The Schanck Farm in Cream Ridge

Reprinted from the Allentown Messenger dated July 20, 1911:


The farm dwelling of Charles Schanck, situated near Cream Ridge station, has the unique distinction of having concealed within its walls an entire log cabin. This original building was erected by one Harrison, a pioneer farmer, in the latter part of the Seventeenth Century, and it was probably the first dwelling erected in that neighborhood.


In course of time, this humble abode of the farmer becoming too small for his growing family, an addition was made by joining it to the wagon house, a building of similar construction to the dwelling. About the year 1700 this farm of over 500 acres passed into possession of Anthony Woodward, and it has been held by his descendants, the present owner and occupant, the said Charles Schanck, being of the seventh generation.

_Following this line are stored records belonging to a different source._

TaNbP2 (Pc), (010) surface, 14.1 Å film by PBE => electron affinity 4.08 eV
rhombohedral Mg$_2$AsCl (R3m), (11-20) face, thickness t = 10.9 Å by HSE06 => electron affinity 3.47 eV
When RuRhCo6 (space group Pmm2, No. 25) is calculated with MACE-MPA-0 (machine-learned potential), the volume per atom is 12 Å³ per atom.
We ran r²SCAN on ordered Al0.25Ga0.75N (space group Pmm2, No. 25) and found that its volume per atom is 11 Å³ per atom.
When NbSe2 (space group P63/mmc) is calculated with rev-vdW-DF2, the volume per atom is 21 Å³ per atom. In the lab, NbSe2 (P-6m2) shows a volume of 22.24 Å³/atom (diffraction).
When BeHg4Se3S2 (space group Imm2) (at 2 GPa) is calculated with r²SCAN, the volume per atom is 25 Å³ per atom.
We ran MACE-MPA-0 (machine-learned potential) on KRb2Ag3O6 (space group C2/m, No. 12) (C2/m order with 33% unlike pairs) and found that its volume per atom is 18 Å³ per atom.
When TlCrF6 (space group R-3, No. 148) is calculated with GGA-PBEsol, the volume per atom is 14 Å³ per atom.
We ran SOGGA on ordered Ba0.5Sr0.5Co2P4 (space group P4/mmm, No. 123) (at 6 GPa) and found that its volume per atom is 16 Å³ per atom.
We ran GGA-PBEsol on Sc3RhCo2Ge3 (space group Amm2) and found that its volume per atom is 15 Å³ per atom.
We ran r²SCAN on SnSiO4 (space group P321) and found that its volume per atom is 19 Å³ per atom.
When Sr2Ag2MgO2Se2 (space group I4/mmm, No. 139) is calculated with r²SCAN, the volume per atom is 18 Å³ per atom.
When W5Al (space group C2/m, No. 12) is calculated with PET-OMat-S (machine-learned potential), the volume per atom is 16 Å³ per atom.
When Mo3Pt2NiSi3 (space group P3m1) is calculated with r²SCAN, the volume per atom is 16 Å³ per atom.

During the period up to 1870 the old house had received from time to time additions and improvements by the various occupants; but in the year last noted Mr. Schanck completed the improvements whereby all traces of the ancient log structure were concealed from sight and which resulted in the present appearance of this finely situated residence.


It is of interest to the citizens of this community to know that the first reaping machine ever made was tested on this Schank farm, a relative of this family, Ferdinand Woodward, having invented and built one in 1840. One of the most important parts of the mechanism in this machine was afterwards incorporated in another of a western man’s invention, and the combination soon resulted in the noted machine known as the McCormick reaper and binder.


The family of Mr. Schanck is an old one in Monmouth county history, his ancestors being Hollanders who came from Flatlands, Long Island, in 1695 and settled near Holmdel. His great-grandfather was John Schanck, of Pleasant Valley. He was a captain in the Monmouth militia during the Revolutionary War and appears to have been a man of prominence and influence, as the British military authorities had a standing reward of 50 guineas to be paid for that officer’s body, dead or alive. This information was conveyed to the captain by his sister in New York, who overheard a conversation there between some British officers as to the fate that might befall her brother should he be taken alive. After receiving this warning he had some narrow escapes, but always succeeded in evading attempts at his capture.


Captain Schanck was an intimate friend of General LaFayette, the latter standing as god-father at the baptism of his friend’s young son, the first LaFayette Schanck. Since that date there have been several in the long family line who have been named for the noted general, on of whom is now resident on the homestead farm.


Mr. Schanck’s maternal ancestors, the Woodwards above named, were early settlers in Monmouth county, Anthony Woodward (1), the founder of the family in New Jersey, having come from England and settled here previous to 1700.


The genealogy of the Schank family of Holland, compiled by one of the greatest genealogical authorities in the Netherlands, is an immense folio volume, handsomely bound and clasped, a copy of which is now in possession of a member of the family.


The farm of Mr. Schanck is one of great fertility, a portion of it being underlaid with an excellent quality of marl. In past years this was much used by farmers in the surrounding country, some of whom traveled many miles to obtain this valuable fertilizer.


Across this farm, and passing just north of the present dwelling, formerly ran the “Burlington Path,” which led from the Delaware river at that point to the seashore at the mouth of the Shrewsbury river. The trial also crossed the present Abbott, Woodward, Holmes and Howard farms. In after years this was followed in many localities for laying out the original highways in Burlington and Monmouth counties.